At scale — be it machine or people scale — this ex-ante prevention proves increasingly unattainable.
Consider an engineer who is managing a system that runs on a very large fleet of servers. Hard drives fail, and although the overall failure rate is known, any one failure is random. You cannot stop hard drives from failing and must instead focus on how to quickly recover from hard drive failures. Bad outcomes are no longer something that can be avoided — they are simply a probabilistic inevitability and near certainty as fleets get larger.
When some ICs decide to become managers, they will often take with them the deterministic view described above, attributing the “full control” they once exercised over work to their teams. Unfortunately, there too the “expected unexpected” rears its head. Consider attrition. As a manager, it’s inevitable that someone will leave your team, you simply don’t know when (or at least, generally not with much advance notice). You can lower the probability of someone leaving, but however hard you try full deterministic ex-ante prevention is unattainable.

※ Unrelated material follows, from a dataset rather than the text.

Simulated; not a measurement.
{"formula": "CdZn3Se4", "space_group": "P-43m", "property": "second-order optical susceptibility", "method": {"name": "r²SCAN perturbation theory to third order, for the electrons at low frequency with the ions held", "program": "The DFT code, with our own scripts for the figures over directions", "known_error": "The error of these figures isn't known, since our tests against measurement counted no such run."}, "notes": ["The response has local fields but no excitons, and keeps r²SCAN's own gap, which is about 1.6 eV on its k-mesh, though a mesh can miss the band edges.", "A direction in square brackets is a lattice vector's.", "The remaining notes are on the crystal's structure and ground state.", "The gap in r²SCAN is typically 20 to 30% too narrow, by our tests."], "caution": "Some of these results are doubtful; see the notes after them.", "values": {"powder_d_pm_per_V": null, "largest_d_with_pump_and_harmonic_polarised_alike_pm_per_V": null}, "structure": {"cell": {"a": 5.783}, "sites": [["Cd", "1a", 0, 0, 0], ["Zn", "3c", 0, 0.5, 0.5], ["Se", "4e", 0.2615, 0.2615, 0.2615]], "relaxed_in": "r²SCAN", "starting_structure": "a calculated one from the Materials Project"}, "ground_state": {"method": "r²SCAN", "program": "dft", "energy_above_hull_meV_per_atom": 14, "magnetic_order": "none"}, "notes_on_the_results": {"notes": ["This run failed a check, so its figures are only in these notes, as calculated, and aren't given as values. The program's own bound on the numerical error of its third-order response, in r²SCAN, stayed over a quarter of the largest entry on the meshes that were tried.", "d = χ⁽²⁾/2 in pm/V, with x, y and z along a, b and c: d₁₄ = +25.7, and symmetry gives the rest.", "Kurtz and Perry's root mean square over orientations, as for a powder, is 21.7 pm/V. With the pump and its harmonic polarised alike, d reaches 29.7 pm/V, along [111].", "The electrons' refractive index at low frequency is 2.546. Miller's ratio, the powder's d over the cube of the mean susceptibility of 5.48, is 0.132 pm/V.", "The k-points, the basis and the real-space grids leave an error of up to about 43% of the largest entry of χ⁽²⁾. That is the program's own bound, whose part from the k-points was 2 to 25 times the true error in our tests.", "The remaining notes are on the crystal's structure and ground state.", "Learned potentials relaxed some other structures of this formula and put them higher, and DFT didn't calculate them, so one may still be lower."]}, "run_times": {"this_property": ["r²SCAN DFPT Raman tensors and χ⁽²⁾ with their ground state, 2 runs (8 atoms): 4.7 min (6×6×6 k-mesh, 6×6×6 k-mesh for the field's response in a reduced basis) and 5.6 min (4×4×4 k-mesh, 8×8×8 k-mesh for the field's response in a reduced basis) on 16 vCPUs."]}}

As teams scale, the unexpected goes from rare to commonplace. Like ICs, the sooner managers adapt their thinking to incorporate probabilistic thinking and solutions, the better.
What does it mean to think probabilistically?
Let’s work through an example: how to manage quality. Every engineer, at some point, introduces a bug. This is unavoidable. At a small scale, this isn’t a big deal — if you have 12 engineers and on average each introduces a big bug that makes it past tests into deployment twice a year, then you’ll introduce a bug intro production every two weeks. Ideal? No. Manageable? Sure. However consider what ensues if you have 120 engineers: you’re going to have to revert/rollback/fix a buggy live system every work day. That’s a very real and very big problem.
Thus the rare events that didn’t really affect your velocity at a small scale can become totally debilitating as your team grows.
Thinking through solutions, if it’s unavoidable for bugs to make their way into production, then we should not just focus on processes and training that minimize them before-the-fact, but also on ways to quickly push fixes or revert to older versions of the code base after a bug is detected. Ex-ante prevention, which makes sense in a world of full control, needs to be coupled with after-the-fact recovery.
This coupled approach works broadly across engineering at scale — be it on the technical or the management side — for both are rife with unpredictable events. And the sure sign you are working with experience engineers and managers is that they’ll think not just in terms of prevention, but also in terms of the monitoring, tools and process required to fix things after the worst inevitably happens.